Reading time ( words)
It’s not a simple task providing you all with information you can use. Most of you are really good at your job, and you could design just about any type of board that your boss throws at you. And you should be good; most of you are—ahem—seasoned veterans of the PCB design world. At this point in your career, you have this stuff down to a science.
You’re probably not going to discover a brand-new way to design boards, but you know that there’s always something to learn in this job: new design tips and tricks, changes in PCB technology, market trends, and much more. As the ol’ saying goes, “You learn something new every day.” We certainly do!
So, we occasionally look at other design topics that are not directly related to PCB design and layout techniques—markets, legislation, materials, education, etc. Is there designer interest in this topic? This is what happened when we surveyed our readers a few months ago.
We asked readers of The PCB Design Magazine if their supply chain was a problem for them. Almost two thirds of respondents said no, but a solid 37% said yes. And surprisingly, for many it was an emphatic “yes.” Navigating the supply chain is a huge challenge for some of our leading companies.

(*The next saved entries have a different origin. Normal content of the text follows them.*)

Computed values

Q: What does LDA give for the (010) surface of NbMo5 (Cmmm) (20.0 Å film)?
A: The workfunction is 4.84 eV.

Q: What does GGA-PBE give for In substituting for Nb in NbZrO4 (P-4m2) (under -2.4% of biaxial strain in the (001) plane, 1 in 4) (remark: doubtful)?
A: The average DOS within approximately ±0.4 eV of the Fermi level is 0.290 states/eV per atom.

Q: What does HSE06@PBE give for a sheet of HfSSe (P2/m) (4 layers)?
A: The ionization potential (IP) is 6.18 eV.

Q: What does GGA-PBE give for TiNiSi (F-43m)?
A: The lattice parameter a is 5.575 angstrom, the ρ is 5.162 g/cm³, the average nearest-neighbor distance is 2.414 angstrom and the minimum distance between any two atoms is 2.414 angstrom.

Task: estimate the PBE+D3(BJ) result for a two-dimensional structure of ZrTiSe2Te2 (No. 6) (1L).
Answer: formation energy -0.87 eV/atom

Q: What does HSE06+D3(BJ) give for the V(Sn)⁰ defect in a sheet of SnO (36-atom supercell) (remark: doubtful: this k-mesh is coarse for a metal)?
A: The workfunction is 5.65 eV.

Task: estimate the GGA-PBE result for GaAl2BN4 (No. 39).
Answer: lattice parameter a 6.025 angstrom, b lattice parameter 6.028 angstrom and c lattice constant 8.433 angstrom

Task: estimate the LDA result for a two-dimensional structure of GeSb2Se2Te2 (No. 160) (1L) (remark: doubtful).
Answer: ionization potential (IP) 6.08 eV

Task: estimate the r²SCAN result for the Se(i)⁰ defect in TiSe (No. 62) (32-atom supercell).
Answer: average DOS within approximately ±0.4 eV of the Fermi level 0.595 states/eV per atom

Task: estimate the GGA-PBE result for the Te(As) defect (next to 4 B) in GaBAs2 (No. 156) (dopant: Te, 25%).
Answer: lattice parameter a 3.892 angstrom, c lattice constant 12.36 angstrom, ⟨d⟩ from the doped site to its 4 NNs 2.324 angstrom and relative change in mean atomic volume 8.250 %

Task: estimate the PBE0@PBE result for the CsMgCl3(10-10) surface (No. 194) (12.5 Å thick layer).
Answer: calculated lowest direct bandgap 7.157 eV
When bulk CsMgCl3 (P63/mmc) is measured, the band gap is 8.5 eV.

Task: estimate the PET-MAD-S 1.6 (machine-learned potential) result for ZrTa2Au (Ama2).
Answer: bulk elastic modulus 146 GPa

Q: What does PBE+D3(BJ) give for a two-dimensional structure of 2H-NbS2 (No. 194) (5L)?
A: The workfunction is 6.09 eV.

Task: estimate the GGA-PBEsol result for the Hf2Zr2AuCu(1 0 0) surface (No. 12) (11.2 Å thick layer).
Answer: workfunction 4.02 eV

Q: What does BLYP give for the Sc(Y)⁰ defect in YScInN3 (No. 156) (24-atom cell, chemical potentials of the pure elements) (remark: doubtful: it includes the strain energy of another functional's geometry)?
A: The E_f is -0.74 eV.

Task: estimate the GGA-PBEsol result for As substituting for Si in CaPd2Si2 (I4/mmm) (1 in 10).
Answer: average DOS within approximately ±0.4 eV of the Fermi level 0.499 states/eV per atom

Task: estimate the MACE-MPA-0 (machine-learned potential) result for SnGeSe4 (No. 14).
Answer: formation energy -0.20 eV/atom

Task: estimate the GGA-PBE result for the YTaGa6(1 0 0) surface (No. 107) (4.0 Å thick layer).
Answer: average nearest-neighbor distance 2.622 angstrom, slab thickness d between the centres of the outermost atoms 3.329 angstrom and minimum distance between any two atoms 2.458 angstrom

Task: estimate the GGA-PBE result for the Re(Ru) defect in RuAsP (No. 31) (substituted fraction x = 1/8).
Answer: lattice parameter a 2.958 angstrom, b lattice parameter 5.331 angstrom, c lattice constant 6.100 angstrom, ⟨d⟩ from the doped site to its 6 NNs 2.449 angstrom and relative change in mean atomic volume 0.744 %

Q: What does PET-OMAD-S (machine-learned potential) give for β-Ge3N4?
A: The mean atomic volume is 12.4 Å^3/atom.

Q: What does GGA-PBE give for the WGe2(0 0 1) surface (No. 139) (8.3 Å thick layer)?
A: The workfunction is 4.53 eV.

Q: What does GGA-PBE give for SnSi2CGe2 (No. 44)?
A: The mean atomic volume is 19.7 Å^3/atom.

Task: estimate the SevenNet-0 (machine-learned potential) result for Hg2Zn3SeTe4 (No. 44).
Answer: formation energy -0.38 eV/atom

Q: What does GGA-PBEsol give for CdHgTe2 (No. 8)?
A: The avg. distance from Hg to its 4 NNs is 2.819 angstrom.

Task: estimate the MACE-MPA-0+D3(BJ) (machine-learned potential) result for the V(Te)⁰ defect in Ce2S2Te (No. 164) (30-atom cell, chemical potentials of the pure elements).
Answer: E_f 3.62 eV

Q: What does PET-OMat-S (machine-learned potential) give for the WMoC(11-20) surface (No. 160) (4.5 Å thick layer)?
A: The surface energy is 3.06 J/m^2.

Task: estimate the HSE result for a two-dimensional structure of BiSbSeTe2 (No. 6) (1L) (remark: doubtful).
Answer: E_vac − E_CBM 4.20 eV

Task: estimate the GGA-PBE result for BaSrZrRuO6 (No. 8).
Answer: average DOS within approximately ±0.4 eV of the Fermi level 0.208 states/eV per atom, spin polarization near the Fermi level -45.11 %, largest atomic spin magnetic moment 1.406 μ_B and mixing energy relative to Ba2ZrRuO6 and Sr2ZrRuO6 in the C2/m structure 5.668 meV per atom

Task: estimate the optB88-vdW result for the V(O)⁰ defect in Ag2O (No. 134) (in-plane strain: +1.5% biaxial, plane: (001), cell size: 24 atoms, μ_Ag at the Ag-rich limit).
Answer: E_f 0.31 eV

Q: What does PET-OMat-S (machine-learned potential) give for a neutral As-on-Sb antisite (site 3 of 5) in Ga3Al3AsSb5 (P1) (24-atom cell, from the pure elements)?
A: The E_f is -0.48 eV.

Task: estimate the GGA-PBEsol result for the Cd(Ag) defect in Pt3Ag2 (No. 12) (dopant: Cd, 25%).
Answer: average DOS within approximately ±0.4 eV of the Fermi level 0.749 states/eV per atom

Task: estimate the PBE+D3(BJ) result for Bi substituting for Te (next to 1 Mo and 2 W) in W3MoSe4Te4 (Pmm2) (25% Bi).
Answer: lattice parameter a 3.332 angstrom, b lattice parameter 13.67 angstrom, c lattice constant 5.859 angstrom, ⟨d⟩ from the doped site to its 3 NNs 2.916 angstrom and relative change in mean atomic volume 0.707 %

What sort of bugaboos were designers referring to? Long lead times, parts obsolescence, multiple component changes and ECOs…you name it. Some designers said the parts selection process on the front end is the worst part of the design cycle, and their companies have had to stock more and more hard-to-find parts. Redesigning boards with obsolete parts ranked high too.
Even worse, some respondents said that the supply chain was the one thing they could not influence, much less control. Comments such as “We’re dealing with idiots” were typical. How would you like to work in a situation like that? Maybe you are right now. You have my sympathy.